Context Diagram
A high-level diagram showing the system as a single box surrounded by its users and the other systems it interacts with. It defines the system boundary and external dependencies at the highest level of abstraction.
Purpose
The context diagram provides a shared understanding of what the system is, who uses it, and what it connects to. It is the starting point for any architecture discussion and ensures all stakeholders agree on scope and boundaries.
When to Use
Create a context diagram at the very start of any project — during discovery or early alpha. It should be the first architecture diagram produced.
How to Build
Start by drawing your system as a single box in the centre of the diagram. Label it clearly with the system name and a one-line description.
Identify all the people (actors) who use the system. Draw them around the outside with labels describing their role.
Identify all external systems that your system interacts with. Draw each as a box with a clear label.
Draw lines between your system and each actor/external system.

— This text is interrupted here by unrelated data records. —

First-principles data

We ran r2SCAN meta-GGA on MgHf2N3 (space group Immm) and found that its volume per atom is 11.2 Å³/atom.

We ran r2SCAN meta-GGA on SrCa3Cu4N4 (space group P-4m2) and found that its volume per atom is 15.7 Å³/atom.

We ran r2SCAN meta-GGA on Sr3P2O (space group R-3c) and found that its volume per atom is 23.9 Å³/atom.

When Ag20Bi3RuF32 (space group I-4) is calculated with r2SCAN meta-GGA, the volume per atom is 13.8 Å³/atom.

When InAl(BO3)2 (space group R-3) is calculated with HSE06 hybrid DFT, the volume per atom is 9.1 Å³/atom.

When Be11SnSe12 (space group P-31m) is calculated with HSE06 hybrid DFT, the volume per atom is 16.1 Å³/atom.

When Sr2Ca3Si2N6 (space group C2/m) is calculated with r2SCAN meta-GGA, the volume per atom is 15.1 Å³/atom.

We ran r2SCAN meta-GGA on La3Ni4Br (space group R-3m) and found that its volume per atom is 22.6 Å³/atom.

We ran r2SCAN meta-GGA on Zr3Re10N20 (space group Pnnm) and found that its volume per atom is 11.5 Å³/atom.

When Sr3Ca3CuNi4O15 (space group P1) is calculated with r2SCAN meta-GGA, the volume per atom is 12.1 Å³/atom.

We ran r2SCAN+rVV10 on Ba4Ga6As12Te (space group I-43m) and found that its volume per atom is 24.7 Å³/atom.

In the lab, SrC2 (C2/c) shows a volume of 19.25 Å³/atom (diffraction). We ran r2SCAN+rVV10 on strontium carbide-II (space group C2/c) and found that its volume per atom is 19.0 Å³/atom.

When CaN7 (space group Fmmm) is calculated with r2SCAN meta-GGA, the volume per atom is 21.1 Å³/atom.

As measured, ThTi2O6 (C2/m) has a volume of 12.84 Å³/atom (diffraction). We ran r2SCAN meta-GGA on thorutite (thorium titanate) and found that its volume per atom is 12.9 Å³/atom.

When Ag2Ge13O24 (space group P21/c) is calculated with r2SCAN meta-GGA, the volume per atom is 10.5 Å³/atom.

We ran r2SCANh on K15MgIn15SnO32 (space group Cm) and found that its volume per atom is 14.4 Å³/atom.

We ran r2SCAN+rVV10 on BiZnF7 (space group Imma) and found that its volume per atom is 15.5 Å³/atom.

We ran r2SCAN+D4 on W4SbAs2Se8 (space group P-1) and found that its volume per atom is 23.2 Å³/atom.

When Sb(SeO3)F3 (space group R-3m) is calculated with vdW-DF-cx, the volume per atom is 16.4 Å³/atom.

When manganese(II) chloride (space group P-3m1) is calculated with r2SCAN+rVV10, the volume per atom is 22.4 Å³/atom.

We ran r2SCAN meta-GGA on Zr3SiS4 (space group R-3m) and found that its volume per atom is 22.9 Å³/atom.

When Bi4FeAl3O12 (space group R3c) is calculated with r2SCAN+U, the volume per atom is 11.5 Å³/atom.

When ScNi4Ge2 (space group P42/mnm) is calculated with r2SCAN meta-GGA, the volume per atom is 13.2 Å³/atom.

When Rh4CuCd5 (space group P4/m) is calculated with r2SCAN meta-GGA, the volume per atom is 16.1 Å³/atom.

When ordered CaCd0.75Zn0.25Hf2O6 (space group P-1) is calculated with r2SCAN meta-GGA, the volume per atom is 13.2 Å³/atom.

We ran r2SCAN+U on CaCeAlGeO6 (space group R3) and found that its volume per atom is 10.6 Å³/atom.

We ran r2SCANh on Sr8Bi12O25 (space group Pmm2) and found that its volume per atom is 18.2 Å³/atom.

When Ni2CuH3 (space group I4/mmm) is calculated with r2SCAN meta-GGA, the volume per atom is 6.5 Å³/atom.

When Li23CuHf12O36 (space group C2) is calculated with r2SCAN meta-GGA, the volume per atom is 10.0 Å³/atom.

We ran r2SCAN meta-GGA on LuTa4Re3Os2 (space group R-3m) and found that its volume per atom is 16.4 Å³/atom.

Experiment gives Tl3V5O14 (P31m) a volume of 15.29 Å³/atom (296 K, diffraction). We ran r2SCAN+U+rVV10 on Tl3V5O14 (space group P31m) and found that its volume per atom is 14.7 Å³/atom.

We ran r2SCAN meta-GGA on In2IrO6 (space group P42/mnm) and found that its volume per atom is 12.3 Å³/atom.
Calculated properties

According to DFT-r2SCAN, Pt₃SrO₆ in Cmmm, orthorhombic has a B0 of 201 GPa.
At the DFT-r2SCAN level, Fe5Co6Ge in Immm shows a B0 of 197 GPa.
At the r2SCAN+U level, BaCr₃P₄O₁₄ in P2₁/c, monoclinic shows a B0 of 62 GPa.
According to DFT-r2SCAN, In₅Pd₂Sc₄ in Pbam, orthorhombic has a B0 of 84 GPa.
At the r2SCAN+rVV10 level, La₄As₃S in Cmmm, orthorhombic shows a B0 of 75 GPa.
According to DFT-r2SCAN, Sn₃CoFe₂ in Cmmm, orthorhombic has a B0 of 94 GPa.
At the DFT-r2SCAN level, Al₂Ge₂O₇ in C2/c, monoclinic shows a B0 of 121 GPa.
According to DFT-r2SCAN, Ga₃Pd₄Ge in R3, rhombohedral has a B0 of 141 GPa.
At the r2SCAN+rVV10 level, Au₂BaS₂ in I4₁/amd, tetragonal shows a B0 of 42 GPa.
At the r2SCAN+rVV10 level, Ge₂SeS in P2₁/m, monoclinic shows a B0 of 30 GPa.
According to DFT-r2SCAN, MnNiAs in P-62m has a B0 of 118 GPa.
According to r2SCAN+U, FeLi₄Si₂O₇ in Cc, monoclinic has a B0 of 88 GPa.
According to DFT-r2SCAN, CaNi4In6 in P-6m2 has a B0 of 91 GPa.
At the DFT-r2SCAN level, GaFe₃C in R3̄m, rhombohedral shows a B0 of 159 GPa.
According to DFT-r2SCAN, Ba₁₀P₆O₂₄S in P3̄, trigonal has a B0 of 66 GPa.
At the DFT-r2SCAN level, La3Sn7 in Cmmm shows a B0 of 55 GPa.
At the r2SCAN+U level, Ni₃Se₄O₁₀Cl₂ in C2/m, monoclinic shows a B0 of 49 GPa.
According to r2SCAN+U, MnNa₂O₃ in C2/m, monoclinic has a B0 of 114 GPa.
According to r2SCAN+rVV10, MgAu2 in I4/mmm has a B0 of 114 GPa.
At the r2SCAN+rVV10 level, luzonite Ga3AlAs4 in P-43m shows a B0 of 76 GPa.
At the DFT-r2SCAN level, Ni₃MgSi₂ in P6/mmm, hexagonal shows a B0 of 159 GPa.
At the DFT-r2SCAN level, IrCoCa₂O₆ in P2₁/c, monoclinic shows a B0 of 160 GPa.
At the DFT-r2SCAN level, inverse Heusler CoFe₂Si in F4̄3m, cubic shows a B0 of 218 GPa.
According to DFT-r2SCAN, alpha-ZnP₂O₆ has a B0 of 87 GPa.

Label each line with the nature of the interaction.
Keep it simple — a context diagram should fit on a single page and be understandable by anyone in 30 seconds.
Tips
- Follow C4 model conventions: system in the centre, people at the top, external systems around the edges.
- Use colour coding consistently.
- Include a brief description on each element.
- Show the direction of data flow on relationship lines.
- Keep it to one page — more detail belongs in container or component diagrams.
Common Mistakes
- Including too much internal detail — the context diagram should show the system as a black box.
- Omitting external systems the solution depends on.
- Not labelling relationships.
- Making it too complex with more than 10-12 elements.
- Forgetting to include human actors.
Government Context
In UK government, context diagrams are essential for GDS service assessments and spend control submissions. They should clearly show cross-government shared platforms (GOV.UK Notify, Pay, Verify) and dependencies on other departments. For security accreditation, the context diagram helps identify trust boundaries and data flows crossing security domains.